Rodney King, 1965–2012

The man who symbolized police brutality

Rodney King was drunk, on parole, and driving 100 mph when Los Angeles police chased him for eight miles before pulling him over just after midnight on March 3, 1991. When he resisted arrest, they clubbed him more than 50 times with their batons and left him with a fractured ankle, cheekbone, and skull. An 81-second videotape of the beating, recorded by a nearby resident and soon shown around the world, turned King into an unlikely and often uncomfortable celebrity. “I wanted no part of it,” he later wrote. “I just wanted to stay home, drink, and watch TV.” 

Instead, his very name “became a symbol of police abuse and racial tensions, and of one of the worst urban riots in American history,” said the Los Angeles Times. Four white police officers were indicted in King’s beating. The following year, when a jury with no black members acquitted three of them and declared a mistrial for the fourth, South Los Angeles erupted into violence and looting that the LAPD proved unable to contain. After two days of rioting, King appeared on television “looking like a terrified child groping for what to say.” His simple plea: “Can we all get along?”
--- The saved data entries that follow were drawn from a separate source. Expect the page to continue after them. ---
Tetragonal V4GaB from first principles

V4GaB was modelled from Ta4GaB (P4/mcc) by replacing Ta by V.

We optimised the atoms and lattice with plane-wave r2SCAN in VASP, keeping the symmetry. We then ran all-electron LDA (FLEUR) on the result. For comparison we relaxed it with PBEsol (GPAW) and the machine-learned potential PET-OMAD-S.

Computing times, on virtual CPUs of a shared Intel Xeon server
Method | k-points | One run
r2SCAN (VASP) | 5×5×6 | not given
r2SCAN (GPAW) | 5×5×6 | 2.6 min on 6 CPUs
PBEsol (GPAW) | 5×5×6 | 2.8 min on 2 CPUs
LDA (FLEUR) | 5×5×6 | not given
rSCAN (VASP) | 5×5×6 | not given
v2-sregTM (VASP) | 5×5×6 | not given
PET-OMAD-S | n/a | under 1 s on 1 CPU
One run is the wall time to compute the 12-atom cell from scratch, at fixed geometry with those k-points, plus any analysis of its bands, orbitals and charges, which differs between methods.

A machine-learned potential finds that this structure, once disturbed, distorts and gains at least 9 meV per atom. The density of states is a broadened average over interpolated bands, and can be 20% or more from the value at the Fermi level itself.

The crystal is tetragonal (P4/mcc). Its primitive cell in fractional coordinates:
a, b, c = 5.575, 5.575, 4.697 Å; α, β, γ = 90°, 90°, 90°
B 0.5 0.5 0.25
B 0.5 0.5 0.75
Ga 0 0 0.25
Ga 0 0 0.75
V 0.1831 0.3693 0
V 0.8169 0.6307 0
V 0.6307 0.1831 0
V 0.3693 0.8169 0
V 0.1831 0.6307 0.5
V 0.8169 0.3693 0.5
V 0.6307 0.8169 0.5
V 0.3693 0.1831 0.5

At 0 K, PET-OMAD-S finds it unstable, with imaginary vibration at the zone centre (down to 118i cm⁻¹).

Method | Formation energy (eV/atom) | Volume per atom (Å³) | Bulk modulus (GPa) | Density of states within 0.4 eV of E_F (states/eV per atom)
r2SCAN | −0.376 | 12.16 | n/a | 0.62
PBEsol | −0.341 | 12.06 | n/a | 0.67
PET-OMAD-S | −0.356 | 11.94 | 188 | n/a
LDA | n/a | n/a | n/a | 0.69

It has no band gap in r2SCAN, and the states at the Fermi level are mainly V d.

Computed properties of MgPbZr2S6 (Pmm2)

MgPbZr2S6 was modelled from CaPbZr2S6 (Pmm2; itself made from PbTiO3 by substitution) by replacing Ca by Mg.

Structure relaxed by PBEsol in the program VASP. Also run on that structure: the hybrid HSE06@PBE (GPAW). Relaxed separately: the machine-learned potential PET-MAD-S 1.6.

Computing times, on virtual CPUs of a shared Intel Xeon (Granite Rapids) server
Method | k-points | One run
PBEsol (VASP) | 5×3×5 | not given
r2SCAN (our DFT code) | 5×3×5 | 48 s on 1 CPU
HSE06@PBE (GPAW) | 3×2×3 | not given
PET-MAD-S 1.6 | n/a | under 1 s on 1 CPU
One run is the wall time to compute the 10-atom cell from scratch, at fixed geometry with those k-points, plus any analysis of its bands, orbitals and charges, which differs between methods.

An atom moved by 1.7 Å as the cell relaxed, so its bonds may not be those that it was built with. The cell's proportions changed by 37% as it relaxed. The HSE06@PBE k-mesh misses a band edge, which was reached by a step of 0.08 eV along the PBEsol bands. Spin-orbit coupling is left out of the properties listed below, though the crystal holds Pb. The formation energy's elemental references include the S8 molecule. In PBEsol, the valence edge lies off the points of symmetry and was only roughly located, which at times puts the hole mass 10% or more off.

Method | Band gap (eV) | Formation energy (eV/atom) | Volume per atom (Å³) | Harmonic-mean hole mass (m_e)
PBEsol | 1.37 | −1.140 | 27.08 | 0.92
HSE06@PBE | 2.54 | n/a | n/a | n/a
PET-MAD-S 1.6 | n/a | −1.364 | 28.03 | n/a

In PBEsol the gap is indirect; the valence edge is mainly S p; the conduction edge is mainly Zr d.

At 0 K, PET-MAD-S 1.6 finds a vibration that is very soft or unstable.

The crystal is orthorhombic (Pmm2). Its primitive cell in POSCAR format:
MgPbZr2S6
1.0
4.3213 0 0
0 9.9628 0
0 0 6.2911
S Mg Zr Pb
6 1 2 1
Direct
0.5 0 0.3513
0 0.233 0.6276
0.5 0.3233 0.0724
0.5 0.5 0.5677
0 0.767 0.6276
0.5 0.6767 0.0724
0 0 0.5306
0.5 0.2657 0.4296
0.5 0.7343 0.4296
0 0.5 0.9109

Mg has 4 S at 2.40 to 2.44 Å; Zr has 5 S at 2.32 to 2.69 Å; Pb has 8 S at 2.97 to 3.20 Å.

Computed properties of Cd2Hg3S2Se3 (Cm)

Cd2Hg3S2Se3 was modelled from Cd5S2Se3 (Cm; itself made from CdSe by substitution) by replacing 60% of the Cd by Hg in an ordered pattern.

Method
We optimised the atoms and lattice with plane-wave r2SCAN in VASP, keeping the symmetry. We then ran the hybrid HSE06 (VASP) on the result.

Computing times, on virtual CPUs of a shared Intel Xeon server
Method | k-points | One run
r2SCAN (VASP) | 6×6×6 | not given
r2SCAN (GPAW) | 6×6×6 | 16 min on 8 CPUs
CAM-B3LYP (VASP) | 3×3×3 | not given
HSE06 (VASP) | 3×3×3 | not given
One run is the wall time to compute the 10-atom cell from scratch, at fixed geometry with those k-points, plus any analysis of its bands, orbitals and charges, which differs between methods.

Spin-orbit coupling is left out of the properties listed below, though the crystal holds Hg. The formation energy's elemental references include the S8 molecule.

Structure
The crystal is monoclinic (Cm). Its primitive cell in JSON:
{"lattice_angstrom": [[0.0, -4.2964, 0.0], [-7.1138, 2.1482, 0.0068], [-1.9314, 2.1482, -9.1303]], "species": ["S", "S", "Se", "Se", "Se", "Cd", "Cd", "Hg", "Hg", "Hg"], "fractional": [[0.6042, 0.5569, 0.6514], [0.4008, 0.9508, 0.8509], [0.9995, 0.7496, 0.2493], [0.1935, 0.3464, 0.0406], [0.8023, 0.1467, 0.4579], [0.9912, 0.9914, 0.991], [0.5989, 0.7925, 0.4052], [0.2028, 0.6136, 0.792], [0.7957, 0.3912, 0.2001], [0.4112, 0.2109, 0.6115]]}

King’s words, said The New York Times, “became part of American culture.” The rioting, which left 55 people dead and caused an estimated $1 billion in property damage, was finally quelled with the help of 5,700 troops from the National Guard and the Marines. Los Angeles’s combative police chief, Daryl Gates, resigned as a wave of reform changed police practices across the country. Two officers were later convicted on federal charges and jailed for their role in the beating, and King settled a civil suit with the city for $3.8 million. 

Much of that money went to legal fees, said The Washington Post. King continued to struggle with drugs and alcohol, and had further “run-ins with the law, including domestic violence charges.” In recent months, he completed an autobiography and seemed to have come to grips with his strange fate. “It changed things,” he said. “It made the world a better place.”